There is a credible alternative to these scenarios that is worth trying. It is a new system of coercive inspections to replace the game of cat and mouse that Mr. Hussein has perfected. The Security Council would create a powerful, American-led multinational military force, the inspections implementation force, that would enable the inspection teams to carry out "comply or else" inspections. If Iraq refused to accept, or obstructed the inspections, regime change (preferably under a United Nations mandate) would be back on the table.

This force would be strong enough to ensure that inspectors see what they want, when they want, including sites previously designated off limits, with full security for the inspectors. A key is establishment of both "no flight" and "no drive" zones in the region where an inspection is being conducted. Air and armored cavalry forces would provide the ground strength. Intelligence is crucial. The force would be provided with a complete range of reconnaissance, surveillance, listening, encryption and photo-interpretation capabilities. True surprise inspections and prompt entry would be the norm, not the lucky exception.

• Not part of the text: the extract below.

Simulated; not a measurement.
{"material": "amorphous Sn₅₇Ga₃₃Zn₁₀ oxide", "nominal_atomic_percent": {"Ga": 12.07, "O": 63.44, "Sn": 20.84, "Zn": 3.66}, "how_its_cells_were_made": "The learned potential PET-MAD-S 1.6 cooled 6 melts of about 100 atoms (starting temperature 3200 to 3700 K) at 71 to 81 K/ps, with its pressure corrected to DFT's, to 45% of their starting temperature, and then to 300 K in a few ps. VASP, in r²SCAN+rVV10 without spin, then relaxed each glass's atoms and volume at 0 K. Springs kept the hot anions from pairing. So fast a quench leaves more disorder than a real glass has, and the composition may really crystallise or unmix.", "cell": "Number 2 of 6. One cell's values scatter about the glass's.", "atoms_in_the_cell": {"Ga": 12, "O": 63, "Sn": 21, "Zn": 3}, "structure": {"method": "A learned potential's quench, last relaxed in r²SCAN+rVV10 by our DFT code.", "cubic_cell_side_angstrom": 10.616, "positions_angstrom": {"Ga": [[10.1, 3.23, 0.87], [0.98, 0.6, 9.51], [7.51, 4.27, 0.08], [2.53, 1.97, 1.1], [7.0, 1.32, 0.04], [1.17, 7.87, 4.16], [9.56, 6.55, 0.92], [3.8, 9.92, 10.0], [2.83, 8.15, 6.88], [9.84, 0.91, 4.41], [5.38, 9.26, 7.59], [2.15, 6.99, 9.99]], "O": [[8.02, 10.34, 0.56], [0.76, 4.39, 8.43], [3.37, 8.22, 0.18], [6.24, 8.02, 8.7], [4.43, 2.56, 7.69], [10.59, 2.11, 10.0], [5.87, 8.62, 1.5], [8.21, 9.92, 3.25], [1.94, 9.13, 5.54], [9.45, 2.14, 6.91], [6.74, 2.92, 6.58], [9.28, 4.46, 10.09], [8.54, 4.69, 7.52], [5.96, 3.26, 10.33], [8.73, 2.41, 4.37], [9.95, 7.04, 7.78], [4.11, 9.23, 3.27], [2.13, 6.61, 5.6], [5.13, 5.98, 1.34], [1.0, 1.22, 4.93], [5.6, 10.46, 9.95], [9.54, 7.95, 2.07], [1.64, 1.64, 8.03], [10.39, 4.5, 5.62], [9.11, 10.33, 5.71], [7.88, 1.81, 9.02], [4.45, 3.2, 4.79], [2.06, 7.01, 8.14], [3.27, 1.19, 2.66], [4.6, 8.08, 6.37], [3.69, 3.62, 1.92], [3.09, 2.9, 10.22], [7.64, 7.36, 6.39], [1.04, 9.5, 3.12], [4.01, 4.88, 8.85], [5.13, 5.45, 6.43], [0.39, 7.21, 10.37], [2.57, 5.53, 0.42], [7.85, 5.65, 1.26], [3.62, 9.51, 8.2], [1.12, 2.98, 1.69], [7.11, 7.33, 3.58], [10.16, 7.48, 4.89], [6.23, 0.22, 7.1], [7.29, 5.12, 4.72], [4.71, 6.25, 3.89], [6.72, 5.35, 9.15], [6.13, 1.08, 1.81], [8.48, 9.55, 8.48], [8.48, 7.5, 10.04], [0.81, 9.85, 8.17], [8.3, 2.67, 0.95], [2.21, 6.92, 2.76], [3.5, 0.56, 5.68], [10.39, 5.08, 1.76], [2.08, 4.35, 3.96], [0.02, 9.94, 10.59], [2.34, 4.13, 6.5], [6.42, 3.61, 2.58], [6.48, 9.13, 5.0], [9.96, 1.05, 2.54], [5.87, 1.07, 4.24], [2.48, 0.4, 0.05]], "Sn": [[6.66, 5.55, 2.83], [5.14, 1.64, 6.04], [8.5, 8.52, 4.74], [4.33, 4.45, 0.19], [4.91, 2.4, 2.99], [2.6, 3.34, 8.34], [8.22, 0.57, 7.41], [1.71, 4.93, 2.15], [10.19, 8.61, 9.11], [0.73, 5.78, 6.91], [2.55, 10.5, 4.02], [6.15, 9.93, 3.13], [7.97, 6.62, 8.2], [6.93, 8.91, 10.36], [3.55, 5.02, 5.14], [9.66, 3.23, 8.58], [9.75, 9.87, 1.76], [5.7, 4.14, 7.91], [8.43, 3.84, 5.69], [5.97, 7.05, 5.34], [4.05, 7.59, 2.04]], "Zn": [[7.85, 2.12, 2.72], [1.71, 0.27, 6.7], [1.11, 3.13, 5.16]]}}, "density": {"method": "The volume that VASP's r²SCAN+rVV10 gave after the learned potential's quench.", "known_error": "It was 4% from the measured density (root mean square) in 45 oxide glasses and dense films.", "g_per_cm3": 6.29}, "thermal_conductivity": {"method": "Calculated by the harmonic theory of Allen and Feldman, in r²SCAN+rVV10 without spin, by our plane-wave PAW DFT code. That relaxed the cell's atoms again at its volume, to 0.003 eV/Å, and found its force constants by perturbation theory, at 500 eV and Γ. They were interpolated to 4×4×4 wavevectors, with the long-ranged forces of the Born charges. A mode's diffusivity sums its couplings to the others by the heat flux, and we gave that sum's delta function a Gaussian's standard deviation of 1.1 meV, which is four spacings of the lower half of the modes. The modes have Bose–Einstein statistics, and the structure is frozen at every temperature. Anharmonicity, the long free paths of sound waves, any electrons' heat and a film's interfaces are left out.", "known_error": "It usually reads low, and it failed its check on films. For about 55 bulk oxide glasses at room temperature, it gave a median 0.8 of the measured value, and 0.65 to 1.1 for eight in ten. About a quarter of those were measured as diffusivities, which we multiplied by our own heat capacities. For 19 oxide and nitride films the median was 0.8 too, but that range was 0.5 to 1.6, and it predicted the changes between one laboratory's films no better than assuming none. In–Zn and In–Ga–Zn oxides read 0.45 to 0.75, and no oxide of Hf or Zr could be checked. Other temperatures are nearly unchecked, and the cold values can be much lower still, as Si₃N₄'s was at 100 K.", "at_300_k_w_per_m_k": 0.874, "along_x_y_and_z_at_300_k_w_per_m_k": [0.834, 0.88, 0.907], "by_temperature_w_per_m_k": {"100 K": 0.463, "150 K": 0.626, "200 K": 0.739, "250 K": 0.818, "300 K": 0.874, "400 K": 0.943, "500 K": 0.981, "600 K": 1.0}}, "dielectric_response": {"method": "Perturbation theory in r²SCAN+rVV10 by our DFT code, on a shifted 2×2×2 mesh, with the ions' part from the harmonic modes at Γ. One soft mode can dominate that part in a cell.", "known_error": "These weren't themselves checked against measurements. In 356 oxide cells both constants were a median 2% above those of a method in VASP, whose static constant erred by about 25% against measured oxides. That one was 1.6 to 1.8 times too high for five of nine films with much La or Zr, and only 0.4 to 0.6 of the four highest measured constants, those of Nb₂O₅, SrTa₂O₆, LaLuO₃ and a bismuth borate.", "electronic_dielectric_constant": 4.17, "static_dielectric_constant": 14.6, "mean_born_charges_e": {"Ga": 3.14, "O": -2.08, "Sn": 4.11, "Zn": 2.25}}, "run_times": ["r²SCAN+rVV10 relaxation, perturbation theory with a field and Allen–Feldman sums in our DFT code (99 atoms): 728 s on 16 vCPUs (AMD EPYC)."]}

Overall control would be vested in the civilian chairman of the inspection teams who would determine, without interference from the Security Council, what is to be inspected. The force commander would decide the size and composition of the detachment to accompany any particular inspection and direct its employment.

We have worked with others — including Rolf Ekeus, who led inspections in Iraq from 1991 to 1997 — to develop the coercive-inspections concept, covering its political, technical and military aspects. This would not be easy as a military mission, but it would be less difficult than a war and more likely to improve our security. While states in the region would not welcome such a military presence, it would be preferable to a war.

The necessary preconditions are probably the most difficult part. The United States would have to focus unequivocally on the threat Iraq poses — its weapons of mass destruction — rather than on Saddam Hussein's many other transgressions. It would have to make an explicit, unambiguous pledge to forswear a war for regime change for as long as inspections are working. ("Inspections" would include a discovery and disarmament phase followed by open-ended monitoring and verification.) Otherwise, the inspection force would be nothing more than a Trojan horse for an invasion force, something Iraq would have to refuse.

For their part, other countries would have to refuse Iraq's seductive offer. They would have to act on what they all know: that Saddam Hussein will try to obstruct inspections, and that every point of potential disagreement they leave open is an opportunity Baghdad will seize. Instead, they and the United States have to enact a plan that says the time for negotiating with Baghdad is over and, using a credible threat of force, under multilateral auspices, at last insist on Iraq's compliance with a goal they can universally support.

Iraq's weapons of mass destruction pose a pressing threat but not an immediate one. There is time to do this right and no reason to choose war as a first resort. If the goal is Iraq's disarmament, there is a peaceful means to achieve it.

Jessica T. Mathews is president of the Carnegie Endowment for International Peace. Charles G. Boyd, a former general in the Air Force, is a fellow at the Council on Foreign Relations and president of Business Executives for National Security.

*The original article that appeared in the New York Times on September 19, 2002 contained an editing error. The corrected text appears above.